**Goal of the exercise:**
According to the notes on building software systems at Google, what hit rates do the cache servers typically achieve?
BEGIN Passage provided
Building Software Systems At Google and Lessons Learned Notes

(This notes is from watching Building Software Systems At Google and Lessons Learned by Jeff Dean)

Software Systems at Google


  • Evolution of various systems at Google
    • computing hardware
    • core search systems
    • infrastructure software
  • Techniques for building large-scale systems
    • decomposition into services
    • design patterns for performance & reliability

Google Web Search 1999 vs. 2010

  • Number of docs: 1000x
  • queries processed/day: 1000x
  • per doc info in index: 3x
  • update latency: ~50000x
  • avg. query latency <1s to <0.2s ~5x

  • More machines * faster machines: ~1000x

Continuous evolution

  • 7 significant revisions in last 11 years
  • often rolled out without users realizing we’ve made major changes

Research Project, circa 1997


Basic Principles

  • Index Servers:
    • Given {query} return sorted list of pairs
    • partitioned {“sharded”} by docid
    • index shards are replicated for capacity
    • cost is O(# queries * # docs in index)
  • Doc Servers
    • Given {docid, query} generate {title, snippet}
      • snippet is query-dependent
    • map from docid to full text of docs
    • also partitioned by docid
    • cost is O(# queries)

Build Servers by ourselves

“Corkboards” (1999)

Serving System, circa 1999


Caching in Web Search Systems

  • Cache servers:
    • cache both index results and doc snippets
    • hit rates typically 30-60%
      • depends on frequency of index updates, mix of query traffic, level of personalization, etc..
  • Main benefits:
    • performance! a few machines do work of 100s or 1000s
    • much lower query latency on hits
      • queries that hit in cache tent to be both popular and expensive
  • Beware: big latency spike/capacity drop when index updated or cache flushed

Indexing (circa 1998-1999)

  • Simple batch indexing systems
    • no real checkpointing, so machine failures painful
    • no checksumming of raw data, so hardware bit errors caused problems
      • exacerbated by early machines having no ECC, no parity
      • sort 1 TB data without parity: ends up “mostly sorted”
      • sort it again: “mostly sorted” another way
  • “Programming with adversarial memory”
    • Developed file abstraction that stores checksums of small records and can skip and resynchronize after corrupted records

Google Data center (2000 - 2001)
END Passage provided
BEGIN Material shown
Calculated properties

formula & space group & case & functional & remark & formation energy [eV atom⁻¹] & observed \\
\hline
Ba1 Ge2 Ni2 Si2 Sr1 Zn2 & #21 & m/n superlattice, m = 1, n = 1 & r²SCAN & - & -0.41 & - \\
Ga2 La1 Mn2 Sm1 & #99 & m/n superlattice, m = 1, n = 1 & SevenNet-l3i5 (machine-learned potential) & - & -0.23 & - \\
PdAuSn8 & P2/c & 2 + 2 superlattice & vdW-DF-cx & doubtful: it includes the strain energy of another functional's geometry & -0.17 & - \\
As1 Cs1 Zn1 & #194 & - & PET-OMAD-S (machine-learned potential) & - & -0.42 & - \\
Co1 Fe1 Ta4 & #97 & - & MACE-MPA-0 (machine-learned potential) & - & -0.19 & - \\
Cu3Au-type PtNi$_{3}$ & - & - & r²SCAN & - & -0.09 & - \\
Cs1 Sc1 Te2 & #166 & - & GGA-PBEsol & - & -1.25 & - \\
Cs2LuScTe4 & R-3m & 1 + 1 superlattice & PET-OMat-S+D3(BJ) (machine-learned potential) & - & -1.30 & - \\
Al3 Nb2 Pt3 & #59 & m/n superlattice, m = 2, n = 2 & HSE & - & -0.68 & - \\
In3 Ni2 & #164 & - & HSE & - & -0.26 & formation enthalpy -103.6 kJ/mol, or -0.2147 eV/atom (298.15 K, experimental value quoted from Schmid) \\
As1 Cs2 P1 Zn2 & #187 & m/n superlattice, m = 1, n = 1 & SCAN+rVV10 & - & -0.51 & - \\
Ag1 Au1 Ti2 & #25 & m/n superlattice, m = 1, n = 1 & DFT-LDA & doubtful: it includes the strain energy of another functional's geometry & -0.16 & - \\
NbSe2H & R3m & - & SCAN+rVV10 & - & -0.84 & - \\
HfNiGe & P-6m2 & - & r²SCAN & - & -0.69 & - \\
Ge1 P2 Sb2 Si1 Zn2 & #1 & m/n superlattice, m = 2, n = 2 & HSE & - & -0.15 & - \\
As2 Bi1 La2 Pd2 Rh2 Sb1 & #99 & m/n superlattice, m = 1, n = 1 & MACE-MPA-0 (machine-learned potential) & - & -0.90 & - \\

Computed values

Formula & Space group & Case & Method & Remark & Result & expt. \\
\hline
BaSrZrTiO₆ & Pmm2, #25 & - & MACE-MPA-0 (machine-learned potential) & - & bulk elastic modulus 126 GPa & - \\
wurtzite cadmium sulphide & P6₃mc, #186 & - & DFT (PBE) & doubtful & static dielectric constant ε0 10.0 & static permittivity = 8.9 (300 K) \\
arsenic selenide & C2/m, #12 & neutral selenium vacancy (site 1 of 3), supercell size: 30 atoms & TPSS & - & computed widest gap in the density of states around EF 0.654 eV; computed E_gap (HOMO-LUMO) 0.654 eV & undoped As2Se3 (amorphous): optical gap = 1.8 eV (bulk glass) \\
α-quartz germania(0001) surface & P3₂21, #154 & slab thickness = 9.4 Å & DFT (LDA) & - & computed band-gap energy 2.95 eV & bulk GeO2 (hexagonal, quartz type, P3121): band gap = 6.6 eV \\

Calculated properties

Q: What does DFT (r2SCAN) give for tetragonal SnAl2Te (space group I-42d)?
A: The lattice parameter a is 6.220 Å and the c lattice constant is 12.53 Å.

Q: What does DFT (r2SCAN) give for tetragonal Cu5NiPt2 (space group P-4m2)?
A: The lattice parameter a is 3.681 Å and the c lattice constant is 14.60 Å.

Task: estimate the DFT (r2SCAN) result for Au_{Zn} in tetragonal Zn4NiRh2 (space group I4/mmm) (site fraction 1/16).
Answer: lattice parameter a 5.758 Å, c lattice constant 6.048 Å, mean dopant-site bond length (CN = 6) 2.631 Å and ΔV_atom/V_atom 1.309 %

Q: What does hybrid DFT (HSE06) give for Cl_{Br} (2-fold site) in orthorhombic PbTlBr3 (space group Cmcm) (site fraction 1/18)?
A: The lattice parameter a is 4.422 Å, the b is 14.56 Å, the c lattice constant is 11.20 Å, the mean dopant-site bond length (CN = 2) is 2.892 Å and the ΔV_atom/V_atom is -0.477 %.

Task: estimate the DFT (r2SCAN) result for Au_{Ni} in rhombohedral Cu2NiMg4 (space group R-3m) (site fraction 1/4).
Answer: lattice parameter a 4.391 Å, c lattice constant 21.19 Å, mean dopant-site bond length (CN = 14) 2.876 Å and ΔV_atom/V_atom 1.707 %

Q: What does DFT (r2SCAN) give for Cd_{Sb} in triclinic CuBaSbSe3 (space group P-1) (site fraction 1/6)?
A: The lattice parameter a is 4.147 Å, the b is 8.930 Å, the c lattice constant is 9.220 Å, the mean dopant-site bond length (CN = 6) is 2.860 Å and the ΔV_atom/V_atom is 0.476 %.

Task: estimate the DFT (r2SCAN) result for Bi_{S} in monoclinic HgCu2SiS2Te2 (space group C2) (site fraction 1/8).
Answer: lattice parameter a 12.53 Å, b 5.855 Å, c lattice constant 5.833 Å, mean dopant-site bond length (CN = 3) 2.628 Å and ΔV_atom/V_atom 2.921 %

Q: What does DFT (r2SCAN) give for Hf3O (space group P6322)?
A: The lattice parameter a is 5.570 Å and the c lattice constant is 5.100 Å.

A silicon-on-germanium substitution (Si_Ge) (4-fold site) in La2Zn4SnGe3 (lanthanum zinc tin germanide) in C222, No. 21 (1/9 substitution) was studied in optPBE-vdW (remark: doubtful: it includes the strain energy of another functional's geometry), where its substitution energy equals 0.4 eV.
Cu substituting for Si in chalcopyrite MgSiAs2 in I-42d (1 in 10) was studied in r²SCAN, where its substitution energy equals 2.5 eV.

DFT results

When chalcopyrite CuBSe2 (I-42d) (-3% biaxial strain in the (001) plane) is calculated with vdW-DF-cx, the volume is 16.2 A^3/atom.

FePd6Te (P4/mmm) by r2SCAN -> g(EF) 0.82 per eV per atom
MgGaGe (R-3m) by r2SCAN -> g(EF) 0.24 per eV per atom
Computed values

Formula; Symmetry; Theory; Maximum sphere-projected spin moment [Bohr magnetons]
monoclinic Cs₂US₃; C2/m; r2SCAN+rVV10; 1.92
END Material shown
**Task result:**
30-60%